All forms of journalism, including investigative reporting, are gradually making the transition from old to new media, and Josh's blog is one of the best for political junkies, as I've previously noted here.
Meanwhile, Ralph Nader has decided to enter the race for President. Democrats, remembering Florida in 2000, are beside themselves with anger that Nader might once again help aid Republicans to steal an election away from them.
But I doubt that will happen this year. Actually, I am sympathetic to Nader's motive, which is to broaden the choices available to the American electorate. We can only hope that a conservative candidate also enters the race.
It won't be my personal favorite, Mike Huckabee, because he smells an opportunity in 2012, now that he has established himself as an attractive national candidate within the Republican establishment. We've not heard the last from him, trust me.
But perhaps some other renegade (Newt Gingrich?) could decide to compete with John McCain for the Christian conservative base, which is only lukewarm toward the presumptive GOP nominee.
The last two Democrats standing -- Hillary Clinton and Barack Obama -- are fighting it out to the death. And death is exactly the paranoid fear now sweeping the African-American community.
The legacy of the Sixties -- when Malcolm X, JFK, Martin Luther King, Jr., and Bobby Kennedy all were assassinated, not to mention so many other civil rights leaders, continues to prey on the minds of black people in the United States.
They can be forgiven for suspecting that the residual racism in this country will not allow a black man to ascend to the highest elected office in the land.
Of course there are those who would try to kill others simply to attain a sick measure of fame. We know this all too well now.
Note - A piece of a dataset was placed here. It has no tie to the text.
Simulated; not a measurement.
{"formula": "Si3N4", "space_group": "P31c", "property": "a dopant's or impurity's charge states, levels and formation energy", "of": {"defect": "Sr on Si's site", "site": ["Si", "6c", 0.082, 0.5124, 0]}, "series": ["Guests on Si's site in Si3N4 (P31c)", "Sr on Si's site in different crystals"], "results": {"r²SCAN": {"method": {"name": "r²SCAN supercell at one k-point, searched from several starting structures in PBEsol, corrected for its size, and set against HSE06's band edges, with the energies of the states that are stable or nearly so from a larger supercell of 168 atoms", "program": "VASP 6.6.1 for the supercells and the alignment of the band edges, and our DFT code for the host's permittivities, gap in HSE06 and competing phases, with our own scripts for the search, the relaxations and the size correction", "known_error": "As it's run here, against 16 measured levels of s and p elements on a site (12 in Si or Ge), this method was 0.09 eV off on average, or 7% of the gap (34% at worst), where guessing mid-gap is 31% off. That passed our mark. It gave no value for 2 more. The tests of the method as it's run here weren't blind: the calculation, and our rules for which values count, were refined after results on those cases had been seen, though nothing was fitted to them. Localised holes have come out as much as 0.8 eV too deep, which for Zn in Ga₂O₃ was 108% of the measured depth. Formation energies were checked only for 8 interstitial 3d metals in Si, and were 0.43 eV (16%) from measured ones on average, and mostly too low.", "formation_energies": "They are VASP's, all lowered by 0.01 eV, which is our DFT code's difference from it on single points at a charge of −2, each with its own elements. That is because VASP's PAW files here are lighter."}, "values": {"host_band_gap_in_HSE06_eV": 6.13, "stable_charges": null, "transition_levels": [{"charges": "+3/+2", "above_valence_band_eV": null, "below_conduction_band_eV": null}, {"charges": "+2/+1", "above_valence_band_eV": null, "below_conduction_band_eV": null}, {"charges": "+1/0", "above_valence_band_eV": null, "below_conduction_band_eV": null}, {"charges": "0/-1", "above_valence_band_eV": null, "below_conduction_band_eV": null}, {"charges": "-1/-2", "rests_on": "the carrier's orbital in the distorted cell without it, which avoids self-interaction", "above_valence_band_eV": 3.17, "below_conduction_band_eV": 2.96, "kind": "hole localised at the defect"}], "formation_energy_with_fermi_level_at_valence_band_top_eV": {"+4": 4.39, "+3": 3.97, "+2": null, "+1": null, "0": 5.57, "-1": 7.79, "-2": 10.96}, "formation_energy_with_fermi_level_in_mid_gap_eV": 4.73, "growth_for_these_energies": {"favours_the_defect": "most", "chemical_potentials_from_elements_at_0_K_eV": {"Sr": -2.25, "Si": -1.6}, "in_equilibrium_with": ["N₂ gas at 1000 K and 1 bar", "solid Sr₂Si₅N₈ from the Materials Project"]}, "unpaired_electrons": {"+3": 1, "+2": 0, "0": 0, "-1": 1, "-2": 0}, "capture_of_a_carrier": {"charge_before": -1, "captures": "electron", "zero_phonon_line_eV": 2.96, "relaxation_energy_eV": 0.88, "mean_phonon_energy_meV": 91, "huang_rhys_factor": 9.7, "classical_barrier_to_nonradiative_capture_eV": 1.23, "emission_peak_if_radiative_eV": 2.08, "emission_width_at_300_K_eV": 0.69}}, "bader_charges": {"method": "Bader's partition of r²SCAN's density in our DFT code, on VASP's structures and spins, in units of e. They are usually much smaller than formal charges.", "by_the_cell's_charge": {"+3": {"guest": 1.58, "atom_that_it_replaces": 3.21, "nearest_neighbours": [{"element": "N", "count": 7, "mean_charge": -1.95, "in_the_perfect_crystal": -2.41}]}, "0": {"guest": 1.52, "atom_that_it_replaces": 3.21, "nearest_neighbours": [{"element": "N", "count": 6, "mean_charge": -2.37, "in_the_perfect_crystal": -2.41}]}, "−2": {"guest": 1.49, "atom_that_it_replaces": 3.21, "nearest_neighbours": [{"element": "N", "count": 6, "mean_charge": -2.37, "in_the_perfect_crystal": -2.41}]}}}, "second_code": {"method": "Our DFT code repeated the stable states in r²SCAN as single points on VASP's structures and spins, with its own PAW files and its own energies of the elements. It then searched each for a lower electronic state, with the spin free and the atoms held. The structures, the band edges, any change in a larger supercell and any hydrogen-like estimate are taken from the first calculation, so those aren't checked. For a localised carrier only the closed shell at its structure was repeated, since its energy is taken from that.", "levels_above_valence_band": {"(−1/−2)": {"VASP_eV": 3.17, "dft_eV": 3.13, "difference_as_percent_of_the_gap": -0.7}}, "formation_energy_from_the_elements_in_mid_gap": {"VASP_eV": 4.09, "dft_eV": 4.07, "difference_as_percent": -0.3}, "search_by_charge": {"+3": "It found no state more than 0.05 eV lower.", "0": "It found no state more than 0.05 eV lower.", "−2": "It found no state more than 0.05 eV lower."}}}, "HSE06": {"method": {"name": "HSE06 supercell at one k-point, with the atoms relaxed from where r²SCAN left them after a search in PBEsol, and corrected for its size, with r²SCAN's changes of energy in a larger supercell of 168 atoms", "program": "Our DFT code, after the semilocal runs in VASP 6.6.1, with our own scripts for the search, the relaxations and the size correction", "known_error": "As it's run here, against 18 measured levels of s and p elements on a site (13 in Si or Ge), this method was 0.08 eV off on average, or 9% of the gap (36% at worst), and mostly too high, where guessing mid-gap is 32% off. That passed our mark. The tests of the method as it's run here weren't blind: the calculation, and our rules for which values count, were refined after results on those cases had been seen, though nothing was fitted to them. It usually binds a localised hole less deeply than the study in r²SCAN does."}, "values": {"host_band_gap_eV": 6.13, "stable_charges": null, "transition_levels": [{"charges": "+3/0", "above_valence_band_eV": null, "below_conduction_band_eV": null}, {"charges": "0/-1", "above_valence_band_eV": 2.73, "below_conduction_band_eV": 3.41}, {"charges": "-1/-2", "above_valence_band_eV": 2.76, "below_conduction_band_eV": 3.38}], "capture_of_a_carrier": {"charge_before": -1, "captures": "electron", "zero_phonon_line_eV": 3.38, "relaxation_energy_eV": 0.95, "mean_phonon_energy_meV": 89, "huang_rhys_factor": 10.7, "classical_barrier_to_nonradiative_capture_eV": 1.53, "emission_peak_if_radiative_eV": 2.42, "emission_width_at_300_K_eV": 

{"material": "amorphous La₀.₆Zr₀.₄O₁.₇ on AlGaAs₂", "family": "amorphous insulators on silicon, germanium and other cubic channels", "design": {"channel": "AlGaAs2", "host": "La", "guest": "Zr", "share": 0.4, "nitrogen": 0}, "what": "one periodic stack of partly crystallised La₀.₆Zr₀.₄O₁.₇ and AlGaAs₂(001), with two interfaces", "formula": "Al24Ga24La26Zr17As40O85", "method": "A stack is periodic, with two abrupt interfaces on AlGaAs₂(001), and has no native oxide, interlayer, hydrogen or fixed charge. Both of the channel's faces end in Al and Ga. The insulator has just enough extra anions to take the electrons of the faces' cut bonds. The channel is an unstrained, ordered cell of eight atoms, and not a random alloy. The insulator was melted and quenched between the faces by the learned potential PET-MAD, with every mass set to 25 u, under restraints that keep the channel whole, its back bonds free of anions, the anions apart and the film unpolarised. Then r²SCAN relaxed it for up to about eight steps at one k-point, with the channel's inner planes held, and lined up the two sides by the potentials at their atoms. The insulator's edges are medians over 6 cells of the glass alone, which PET-MAD quenched and r²SCAN relaxed. They are from PBE0 with 1/ε∞ of exact exchange, in one snapshot of PET-MAD's zero-point and 300 K vibrations. The channel's edges are HSE06's at r²SCAN's lattice, with the valence edge raised as spin–orbit coupling raises r²SCAN's. The code is our DFT code, but for the channel's lattice and spin–orbit shift and the glass's ε∞, which are VASP's.", "check_against_measurements": {"summary": "This method failed its check, against internal photoemission from one group on 12 channels and photoemission from seven groups on silicon. Between channels, a change in the insulator's conduction edge over the channel's valence edge was 0.68 eV off (root mean square), where 0.5 was allowed and predicting no change gives 0.70. A change of insulator was 0.69 eV off for electrons, against 0.64, and 0.87 for holes, against 0.92. Without silica, both were about twice as far off as predicting no change. Against internal photoemission, the conduction edges of insulators other than silica lay 0.5 eV too low on silicon, on average, and 0.5 eV too high on germanium. Barriers for holes were 0.7 eV too high on average, and Al₂O₃'s and HfO₂'s on silicon 0.9 to 2.3 eV too high. Nine of the alloy channels weren't compared, SiGe among them. The channel's gap, which the barrier for electrons subtracts, is unchecked, as are the density, the permittivity and the bonds.", "properties": {}}, "caveats": ["The potential feels no long-range field, and it sets where the ions near the interface end up, and so the interface's dipole. Melting eight pairs again in r²SCAN moved their mean barriers by up to 0.7 eV, and the standard errors leave that out.", "A stack has a gap if r²SCAN gives it over 0.3 eV at its one k-point. The others are averaged in, and the mean is unsound if they are the majority.", "By our own rule, a cell is partly crystallised if its cations' strongest Bragg peak is over half a perfect crystal's. Glassy ones have 0.15 to 0.4 of it, and some lie between.", "The hybrid's gaps of these glasses can miss those of real films by about 2 eV either way. Silica's is 9.9 eV against a measured 8.9 (Afanas'ev and Stesmans, 2000)."], "this_stack": {"electron_barrier_ev": 1.012, "hole_barrier_ev": 2.8, "r2scan_gap_at_one_k_point_ev": 2.078}, "mean_of_all_stacks": {"electron_barrier_ev": 1.336, "hole_barrier_ev": 2.476, "percent_with_a_gap": 100.0}, "partly_crystallised": true, "strongest_bragg_peak_of_the_cations": 0.549, "mean_atom_of_the_channel_faces": {"bonds_to_insulator_anions": 2.062, "bonds_to_insulator_cations": 0.0, "bonds_along_the_face": 0.0, "share_with_under_four_bonds": 0.062}, "largest_force_left_ev_angstrom": 0.173, "quench_ps": 13.8, "structure_from_learned_potential": {"lattice_angstrom": [[11.347, 0.0, 0.0], [0.0, 11.347, 0.0], [0.0, 0.0, 31.159]], "sites_fractional": [["Al", 0.9922, 0.959, 0.4839], ["Ga", 0.2772, 0.268, 0.448], ["Al", 0.0267, 0.5241, 0.4581],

Perhaps this is the main lesson from the painful murders of the '60s -- it wasn't a conspiracy of the FBI, CIA, and military intelligence that we most had to fear, but a far more insidious enemy -- those among us so alienated that the only way they can imagine to attain glory is by extinguishing the life of somebody famous, or (in the case of the school shootings) a mass of innocents.
It is always hard when you are in the midst of an age to recognize its distinctive patterns, but I suspect we are living not in a time when sociopaths try to kill leaders as so much as they decide to kill peers.
Neither is acceptable, of course, and that will be part of the social agenda facing the next President of the U.S, whoever he or she may be.